Facewatch and Co-op both rely upon their legitimate business interests under GDPR and data protection laws for scanning people’s faces. They say that using the facial recognition technology allows them to minimize the impact of crimes and improve safety for staff.

“You still need to be necessary and proportionate. Using an extremely intrusive technology to scan people’s faces without them being 100 percent aware of the consequences and without them having the choice to provide explicit, freely given, informed and unambiguous consent, it’s a no go” Kouvakas says.

It’s not the first time Facewatch’s technology has been questioned. Other legal experts have cast doubt on whether there is a substantial public interest in using the facial recognition technology. The UK’s data protection regulator, the Information Commissioner’s Office (ICO), says companies must have clear evidence that there’s a legal basis for these systems to be used.

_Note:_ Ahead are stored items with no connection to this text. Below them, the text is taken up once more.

Computed values

We ran transition-state theory on r²SCAN+rVV10 on dicarbonyl(methylcyclopentadienyl)(nitrosyl)molybdenum adsorbed on a full inhibitor layer of acetylacetone (enol) (bound by Hacac → C5H7O2* + ½ H2; 2.7 per nm²), less one molecule per cell, on clean W(110) surface (1.48 nm² supercell, gas pressure 10 Pa) (remark: not checked against measurements; the adsorbed molecule has taken so much charge that it has all but reacted; with estimated vibrations) and found that its log10(equilibrium coverage) of the molecularly adsorbed species at 250 °C, as a fraction of sites and with reactions neglected is 0.0.
When MoCl5 adsorbed on a full inhibitor layer of thiophene (bound by thiophene → C4H4S*; 2.6 per nm²), less one molecule per cell, on bare Mo(110) (1.54 nm² cell, gas at 10 Pa) is calculated with transition-state theory on optB88-vdW//r²SCAN+rVV10 (remark: not checked against measurements; with estimated vibrations), the log10(equilibrium coverage) of the molecularly adsorbed species at 400 °C, as a fraction of sites and with reactions neglected is 0.0.
We ran transition-state theory on rev-vdW-DF2//r²SCAN+rVV10 on HfCl4 adsorbed on a full inhibitor layer of trimethoxy(propyl)silane (bound by Si(nPr)(OMe)3 + H* → SiC5H13O2* + CH4O; 2.5 per nm²) on amorphous HfO2 with 6.7 OH per 100 Å² of surface (1.19 nm² supercell, gas pressure 10 Pa) (remark: not checked against measurements; it binds more strongly between the inhibitors; one patch of a glass that a learned potential made; rates may be too high at low temperature; with estimated vibrations) and found that its log10(equilibrium coverage) of the molecularly adsorbed species at 250 °C, as a fraction of sites and with reactions neglected is -5.9.
When tricarbonyl(trimethylenemethane)ruthenium adsorbed on a full inhibitor layer of ethanol (bound by EtOH → C2H5O* + ½ H2; 4.7 per nm²), less one molecule per cell, on clean Cu(111) surface (1.48 nm² supercell, gas pressure 10 Pa) is calculated with transition-state theory on r²SCAN+rVV10 (remark: not checked against measurements; the inhibitors move aside, over an unknown barrier; with estimated vibrations), the log10(equilibrium coverage) of the molecularly adsorbed species at 250 °C, as a fraction of sites and with reactions neglected is -8.6.
When RuO4 adsorbed on a full inhibitor layer of methanesulfonic acid (bound by MeSO3H + NH2* → CH3SO3* + NH3; 3.4 per nm²) on a-Si3N4 slab terminated by NH2 (4.3 nm⁻²) and NH (4.3 nm⁻²) (1.16 nm² supercell, gas pressure 10 Pa) is calculated with transition-state theory on r²SCAN+rVV10 (remark: not checked against measurements; one patch of a glass that a learned potential made; the slab has a lower form; with estimated vibrations), the log10(equilibrium coverage) of the molecularly adsorbed species at 250 °C, as a fraction of sites and with reactions neglected is -6.1.
When H2 adsorbed on a full inhibitor layer of HCOOH (bound by HCOOH + OH* → CHO2* + H2O; 1.4 per nm²) on methylated amorphous SiO2 as a model for SiOCH, with 2.8 Si–CH3 nm⁻² and 1.4 OH nm⁻² (1.45 nm² supercell, gas pressure 10 Pa) is calculated with transition-state theory on rev-vdW-DF2//r²SCAN+rVV10 (remark: r2SCAN+rVV10 missed its lab check on layers' densities and losses; one patch of a glass that a learned potential made; the slab may have a lower form), the log10(equilibrium coverage) of the molecularly adsorbed species at 250 °C, as a fraction of sites and with reactions neglected is -6.9.
When bis(cyclopentadienyl)ruthenium adsorbed on a full inhibitor layer of (dimethylamino)trimethylsilane (bound by SiMe3(NMe2) → SiC5H14N* + ½ H2; 1.9 per nm²) on bare Ru(0001) (1.57 nm² cell, gas at 10 Pa) is calculated with transition-state theory on optB88-vdW//r²SCAN+rVV10 (remark: not checked against measurements; with estimated vibrations), the log10(equilibrium coverage) of the molecularly adsorbed species at 250 °C, as a fraction of sites and with reactions neglected is -6.8.
We ran transition-state theory on ωB97M-V//r²SCAN+rVV10 on bis(cyclopentadienyl)dimethylhafnium adsorbed on AlN(0001) with a mixed 3:1 NH2:NH3 termination, one group on every top Al atom (1.00 nm² supercell, gas pressure 10 Pa) (remark: not checked against measurements; the polar slab has an unscreened field) and found that its log10(equilibrium coverage) of the molecularly adsorbed species at 250 °C, as a fraction of sites and with reactions neglected is -6.5.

“Public support for the police using facial recognition to catch criminals is high, but less so when it comes to the private sector operating the technology in a quasi-law enforcement capacity,” a spokesperson for the ICO says. The ICO is investigating where live facial recognition is being used in the private sector and expects to report its findings early next year.

“The investigation includes assessing the compliance of a range of private companies who have used, or are currently using, facial recognition technology,” the ICO spokesperson says. “Facewatch is amongst the organizations under consideration.”

Part of the ICO’s investigation into private sector facial recognition use includes where police forces are involved. There is growing concern around how police officials and law enforcement may be able to access images captured by privately run surveillance systems.

In the US, Amazon’s smart Ring doorbells, which includes movement tracking and face recognition, have been setup to provide data to police in some circumstances. And London’s Met Police was forced to apologize after handing images of seven people to a controversial private facial recognition system in Kings Cross in October 2019.